Saturday, October 06, 2007

Saturated

It’s a glorious Saturday. I am terribly distracted by the gorgeous music collection I own… it was Cranberries in the morning while I cleaned up and rearranged my room, then it was followed by some obscure numbers that I vaguely do recognise and associate with, even know scraps of lyrics of some but can’t ever place them, then came a flush of RHCP and how its snazzy bollywood numbers! Saturdays are nice when they are so wasted and lazy. On other days I am gallivanting around town for work or pleasure (wink wink!)…hence, today I decided to keep myself within the cream walls of my glorious little L-shaped room and watch a film or two…which for the record wasn’t such a great experience coz I watched Four Weddings and a Funeral and positively hated it – Yes yes the cute boy looks n all sort of redeemed the film – but apart from that…it didn’t catch my attention even one bit. I fail to understand now how come it’s such a "ooooh-u-gotta-watch-it" film. There was nothing exceptional at all. Anyhow, that being over, I treated myself to a delightfully hilarious video of the 4 penguins of Madagascar, at the end of which, even the movie time didn’t seem such a waste.

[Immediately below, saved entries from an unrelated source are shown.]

{"compound": "MnFeCoNi", "space_group": "No. 156", "system": "same cell size and shape as MnFePdNi", "method": "DFT-PBEsol", "remark": "doubtful", "magnetic moment [μB/atom]": 0.55, "expt.": "unstrained MnFeCoNi (fcc, Fm-3m): saturation moment per atom 0.19 μB (as-cast, not at 0 K)"}
{"compound": "RuCo2Cu", "space_group": "Cm", "system": "-3% biaxial strain in the (100) plane", "method": "DFT-PBEsol", "magnetic moment [μB/atom]": 0.83}
{"compound": "L10 NiFe", "space_group": "No. 123", "system": "+3% (100) biaxial strain, out-of-plane dimension fixed", "method": "DFT-r2SCAN", "magnetic moment [μB/atom]": 1.76, "expt.": "unstrained Fe0.5Ni0.5 (alloy, Fm-3m): saturation moment per atom 1.65 μB (magnetisation)"}
{"compound": "PdReS2Se2", "space_group": "No. 156", "method": "RPBE", "magnetic moment [μB/atom]": 0.15}
{"compound": "B2 FeCo", "space_group": "Pm-3m", "method": "PW91", "magnetic moment [μB/atom]": 2.25, "expt.": "saturation moment per atom 2.5 μB (0 K)"}
{"compound": "AgCrS2", "space_group": "No. 12", "system": "(001) in-plane biaxial strain of -1.2%", "method": "DFT-PBEsol", "magnetic moment [μB/atom]": 0.00}
{"compound": "Li3Ru3PdO8", "space_group": "R-3m", "system": "on the lattice of Li3Fe3PdO8", "method": "LDA+U", "magnetic moment [μB/atom]": 0.20}
{"compound": "TiVO3", "space_group": "R3c", "method": "DFT-PBEsol", "magnetic moment [μB/atom]": 0.27}
{"compound": "Ca6Cr5O15", "space_group": "P1", "method": "PBE+U", "magnetic moment [μB/atom]": 0.08}
{"compound": "Li2Fe3AsO8", "space_group": "No. 166", "method": "PBE+U", "magnetic moment [μB/atom]": 0.36}
{"compound": "TaVO4", "space_group": "No. 113", "system": "same cell size and shape as TaNbO4", "method": "DFT (LDA)", "magnetic moment [μB/atom]": 0.32}
{"compound": "ZrVSe2Te2", "space_group": "No. 6", "method": "r²SCAN+rVV10", "magnetic moment [μB/atom]": 0.24}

Calculated properties

| Formula | Space group | Case | Method | Net spin on the atom (in its Voronoi cell) [electrons] | Net s spin on the atom (in its PAW sphere) [electrons] | Net p spin on the atom (in its PAW sphere) [electrons] | Net d spin on the atom (in its PAW sphere) [electrons] |
|---|---|---|---|---|---|---|---|
| diamond cubic Si | Fd-3m | Sb on Si's site next to interstitial C, charge 0, spin 1/2, about Cs symmetry, nucleus: Si with 4 Si at 2.33 to 2.36 Å, 3.71 Å from the atom with the most spin, mean of 2 alike | HSE06 | 0.028 | 0.003 | 0.008 | 0.001 |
DFT results

We ran DFT (PBE) on Al3CuCo2W2 (space group Pmmm) (-0.75% isotropic strain within the (100) plane) and found that its atomic volume is 13.4 Å3/atom.

We ran MACE-MPA-0 (machine-learned potential) on Al2Sc2YN5 (space group R3m) and found that its lowest Γ-point phonon frequency excluding acoustic modes (imaginary reported as negative) is 106.3 1/cm.

We ran MACE-MPA-0 (machine-learned potential) on Al2Ga2NSb3 (space group Pm) and found that its E_form is -0.09 eV/atom.

When PdBr2 (palladium(II) bromide) (space group R-3m) is calculated with DFT (LDA) (remark: doubtful: the cell is unstable against strain in DFT), the polycrystalline shear modulus in the Voigt-Reuss-Hill approximation is 12.05 GPa, the Young's modulus E in the Hill approximation is 33.46 GPa, the elastic stiffness constant C11 is 70.51 GPa, the elastic stiffness constant C12 is 43.99 GPa, the elastic stiffness constant C13 is 38.25 GPa and the elastic stiffness constant C33 is 67.99 GPa.

When kesterite ZnAg2SiSe4 is calculated with PET-OMat-S (machine-learned potential), the lowest Γ-point phonon frequency excluding acoustic modes (imaginary reported as negative) is 26.24 1/cm.

When ZnCl2 (zinc chloride) (space group I-42d) is calculated with MACE-MPA-0 (machine-learned potential), the elastic stiffness constant C44 is 6.60 GPa, the Voigt-Reuss-Hill Poisson ratio ν_VRH is 0.240, the polycrystalline longitudinal sound velocity is 2.321 km s⁻¹, the transverse elastic wave velocity in the polycrystal is 1.357 km s⁻¹ and the elastic Debye temperature θ_D is 144.7 K.

We ran PBE+D3(BJ) on ZnCdSe2 (space group P3m1) and found that its atomic volume is 25.8 Å3/atom.

When a two-dimensional (2D) nanosheet of MoWTe4 is calculated with Stillinger-Weber (force field) (remark: without LO-TO splitting), the highest optical phonon frequency at Γ is 315 1/cm.

We ran DFT (r2SCAN) on AlNbTiC (space group P-3m1) (uniaxial strain ε = +1.2% along [0001]) and found that its unit-cell parameter a is 3.071 Å, its length of lattice vector c is 14.03 Å, its ρ_calc is 5.211 g/cm3, its mean nearest-neighbour distance is 2.334 Å, its d_min(Ti–first shell) is 2.115 Å and its distance from titanium to the furthest atom in its first coordination sphere is 2.115 Å.

In the lab, TiO2 (C2/m) shows a density of 3.73 g/cm³ (TiO2(B), monoclinic) and a = 12.197, b = 3.754, c = 6.535 Å (on the paper's own axes). We ran DFT (PBE) on titanium dioxide(B) (space group C2/m) and found that its ρ_calc is 3.620 g/cm3, its mean nearest-neighbour distance is 1.866 Å, its unit-cell parameter a is 12.29 Å, its unit cell dimension b is 3.763 Å, its length of lattice vector c is 6.627 Å and its lattice parameter β (conventional cell) is 107.0 °.

We ran DFT (PBE) on GaAl3O6 (space group Cm) (+1% uniaxial strain along [100]) and found that its distance from oxygen to the furthest atom in its first coordination sphere is 2.083 Å and its average strain perpendicular to the loading direction is -0.278 %.

We ran DFT (LDA) on ferroelectric lithium niobate (space group R3c) and found that its hole eff. mass (directional harmonic avg.) is 1.840 m_0.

compound  space group  system  experimental value  theory  remark  result
C5H10N2NiO8  P-1, triclinic  at 2 GPa  -  r2SCAN+rVV10  without LO-TO splitting  highest Γ-point phonon frequency 3574 cm^-1
Cs2SnPbSe6  P1, triclinic  -2% equibiaxial strain in (001)  -  r2SCAN  -  atomic volume 36.2 Å3/atom
Ag2SiS3  P21/c, monoclinic  ε_[010] = +3%, uniaxial  -  r2SCAN  -  longest Si–neighbour distance in the first coordination sphere 2.183 angstrom; average strain perpendicular to the loading direction -1.129 %
wurtzite magnesium telluride  -  -  -  r2SCAN  -  bulk modulus K 38 GPa
Pb2MnTe4  R-3m, rhombohedral  -  -  LDA  -  net magnetization 0.49 μB/atom
IrBO3  R-3c, rhombohedral  -  -  HSE06  -  calculated lowest direct band-gap energy E_dir 3.569 eV; median optical transition energy 9.883 eV
RbCrI3  C2/m, monoclinic  magnetic ordering: ferromagnetic  -  PBEsol  -  lattice constant a 13.63 angstrom; cell parameter along the b axis 7.876 angstrom; unit-cell edge length c 6.718 angstrom; mass density 4.787 g cm⁻³; average distance from each atom to its closest neighbor 2.986 angstrom; conventional-cell β 94.66 °
Pb6S2SeTe3  C2/m  -  -  SevenNet-0 (machine-learned potential)  -  bulk modulus K 41 GPa
Co3Mn  P-6m2, hexagonal  -  Co0.75Mn0.25 (alloy, Fm-3m): ordered moment = 0.6 μB (for Co, average moment)  r2SCAN+rVV10  -  average DOS within approximately ±0.2 eV of the Fermi level 0.850 states/eV per atom; mean Fermi velocity ⟨v_F⟩ 2.727 10⁵ m/s; spin polarization near E_F -66.43 %; max. atomic spin moment m_s 3.448 Bohr magnetons
Cs2AuAs  Cmcm, orthorhombic  -  -  HSE06  -  calculated band gap 1.48 eV
Zn6S5Se  R3m, rhombohedral  -  -  HSE06  -  calculated band gap 2.77 eV
ordered Zn0.4Cd0.6Se0.1S0.1Te0.8  P1, triclinic  -1% equibiaxial strain in (001)  -  MACE-MPA-0 (machine-learned potential)  -  atomic volume 31.7 Å3/atom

DFT results

Q: What does HSE06 give for KZnBP2O8 [C2/c]?
A: The calculated band gap is 6.8 eV.

Task: estimate the r²SCAN result for monoclinic Li₄PdHfO₆ [C2].
Answer: distance to the next valence band 0.12 eV

Task: estimate the r²SCAN result for monoclinic palladium antimonide [P2₁/m].
Answer: interband ε2 (3 eV) 11 and interband ε2 (5 eV) 7.1

Task: estimate the r²SCAN result for monoclinic CuAu₃Al₂ [C2/m].
Answer: electrons per atom (filled shells, Cu 3d) 9.8, band centre from the Fermi level (filled shells, Cu 3d) -2.66 eV, electrons per atom (filled shells, Au 5d) 9.6, band centre from the Fermi level (filled shells, Au 5d) -5.37 eV, electrons per atom (filled shells, Al 3p) 2.4 and band centre from the Fermi level (filled shells, Al 3p) -4.54 eV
| Formula | Space group | Theory | Result |
|---|---|---|---|
| TiW₃ | P4/mmm, tetragonal | r2SCAN meta-GGA | imaginary part of the interband dielectric function at 3 eV 18; imaginary part of the interband dielectric function at 5 eV 18 |
| CuSn₃Y₃ | C2/m, monoclinic | r2SCAN meta-GGA | minimum copper–tin bond distance d_min 2.61 Å; distance between nearest tin atoms 2.98 Å; minimum yttrium–tin bond distance d_min 3.04 Å |
| B₂GeTa₃ | P6₃/mmc, hexagonal | r2SCAN meta-GGA | Drude plasma frequency 4.80 eV; root-mean-square Fermi velocity 5.59 ×10⁵ m/s; ρ·λ 14.2 ×10⁻¹⁶ Ω m²; smallest intraband plasma frequency 4.18 eV; maximum plasma frequency 5.85 eV; best-axis ρλ 10.6 ×10⁻¹⁶ Ω m² |
| ordered Rb₀.₂₅Li₀.₇₅TaO₃ | Im-3, cubic | r2SCAN shifted to the HSE06 gap | refractive index in the long-wavelength limit 2.15; ε_inf 4.60; refractive index n (λ = 589 nm) 2.21; ν_d 24; photon energy hν at the 1 per micron onset of direct absorption 4.52 eV; calculated absorption onset energy minus bandgap 0.09 eV |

First-principles data

We ran GFN1-xTB (tight binding) on tetragonal ordered AlP₀.₈As₀.₂ (I4̄m2) (-1.2% uniaxial strain along [100]) and found that its volume is 21 A^3/atom.
We ran DFT-LDA on cubic GaGeRu (F4̄3m) and found that its volume is 16 A^3/atom.
We ran DFT (PBEsol) on orthorhombic ordered Sc₀.₈Al₀.₂N (Immm) and found that its volume is 11 A^3/atom.
When trigonal Hf₂Se₄Te₂Zr (P3m1) (at 2 GPa) is calculated with r²SCAN+rVV10, the volume is 26 A^3/atom.
We ran r²SCAN+rVV10 on rhombohedral tin(II) iodide (SnI₂) (R3̄m) and found that its volume is 41 A^3/atom.
When tetragonal ordered In₀.₂₅Ga₀.₅Al₀.₂₅Sb (I4̄) is calculated with vdW-DF-cx, the volume is 31 A^3/atom.
When tetragonal In₂Mg (I4/mcm) is calculated with DFT (PBEsol), the volume is 24 A^3/atom.
When orthorhombic Al₄Rh₃Ru (Pmmm) is calculated with r2SCAN meta-GGA, the volume is 13 A^3/atom.
We ran AM05 on orthorhombic lead diselenide (PbSe₂) (Pnnm) and found that its volume is 32 A^3/atom.
We ran vdW-DF3-opt2 on hexagonal AgPd₂Zn₆ (P6̄2m) and found that its volume is 15 A^3/atom.
When hexagonal nitrogen (N) (P6₃/mmc) (+4.5% uniaxial strain along [11-20]) is calculated with rev-vdW-DF2 (remark: doubtful: two programs disagree under rev-vdW-DF2), the volume is 22 A^3/atom.
When Pd2Si (P-62m) is calculated with r²SCAN+rVV10, the volume is 14 A^3/atom. In the lab, Pd2Si (P-62m) shows a volume of 13.94 Å³/atom (diffraction).
We ran PET-OMAD-S (machine-learned potential) on hexagonal GeRhTi (P6₃/mmc) and found that its volume is 14 A^3/atom.
We ran HSE06 hybrid DFT on rhombohedral AuBaH₃ (R3m) and found that its volume is 16 A^3/atom.
When orthorhombic osmium monoboride (OsB) (Immm) is calculated with r²SCAN+SOC, the volume is 10 A^3/atom.
When cubic mercury telluride (HgTe) (F4̄3m) (+1% uniaxial strain along [111]) is calculated with optPBE-vdW, the volume is 38 A^3/atom. As measured, unstrained HgTe (F-43m) has a volume of 34.01 Å³/atom (diffraction).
We ran DFT-PBEsol on ScSbSe (I4/mmm) and found that its enthalpy of formation is -1.1 eV atom⁻¹.
When COS (R3m) (P = 4.5 GPa) is calculated with r2SCAN+D3(BJ) (remark: without LO-TO splitting), the highest phonon wavenumber at q = 0 (without LO–TO splitting) is 2048 cm-1. When COS (R3m) is measured, the highest zone-centre phonon is 2004 cm⁻¹ (film, 65 K, infrared transmission at normal incidence).
When LiAg₄F₅ (I4/m) is calculated with DFT-r2SCAN, the enthalpy of formation is -1.5 eV atom⁻¹.
When WN (P6₃mc) is calculated with DFT-PBEsol, the volume per atom is 12 Å^3/atom. Measurements on WN (P-6m2) find a volume of 10.23 Å³/atom (diffraction).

Apart from all this, I panicked when I saw myself in the mirror and realised that Mumbai will never suit my skin and hence I must be doomed and cursed to eternal ugliness – yet, like all hopeful ladies, I undertook the brave job of mixing some natural honey lemon type things and apply it indulgently on my skin – hoping some semi-miracle comes out of it. I am still caked with it – I am still hopeful.

Also had a talk with my mother, father and brother. That made me happy. Especially after mom wasn’t bickering about my marriage issue so much and especially after I bitched about the ugly photograph of the ugly boy that was proposed to be a prospective groom. Yuck. The good part however in this whole exercise was that my mother happily agreed with me. May god keep making more of such easily reject-able men. Amen.


Then my cell phone bill arrived and literally game me a heart attack – but because it was a detailed itemised bill, I took great pleasure in pouring over it and adding how much I spent on whom on an average in a month. I was shocked how scattered my affections and conversations were – I seem to be part of a long and winding friend chain!

Time spent on the bathroom was beautiful. The thought of scrubbing my feet clean for hours makes my eyes go all wide eyed and sparkly…so such cleanliness exercises were undertaken very successfully.

And now I am alone. Family is out for the weekend to Lonavla. The house is to myself and myself alone – to walk around in negligible clothes and listen to music as loud as I desire. It is indeed a happy Saturday. So lazy. So happy. So indulgent. And so perfect. I am going to watch another film now, and then head for the vegetable store to look for some Aloe Vera for my dying skin – it is indeed a humble cause so I must leave now. It’s a happy Saturday…I am saturated with joy!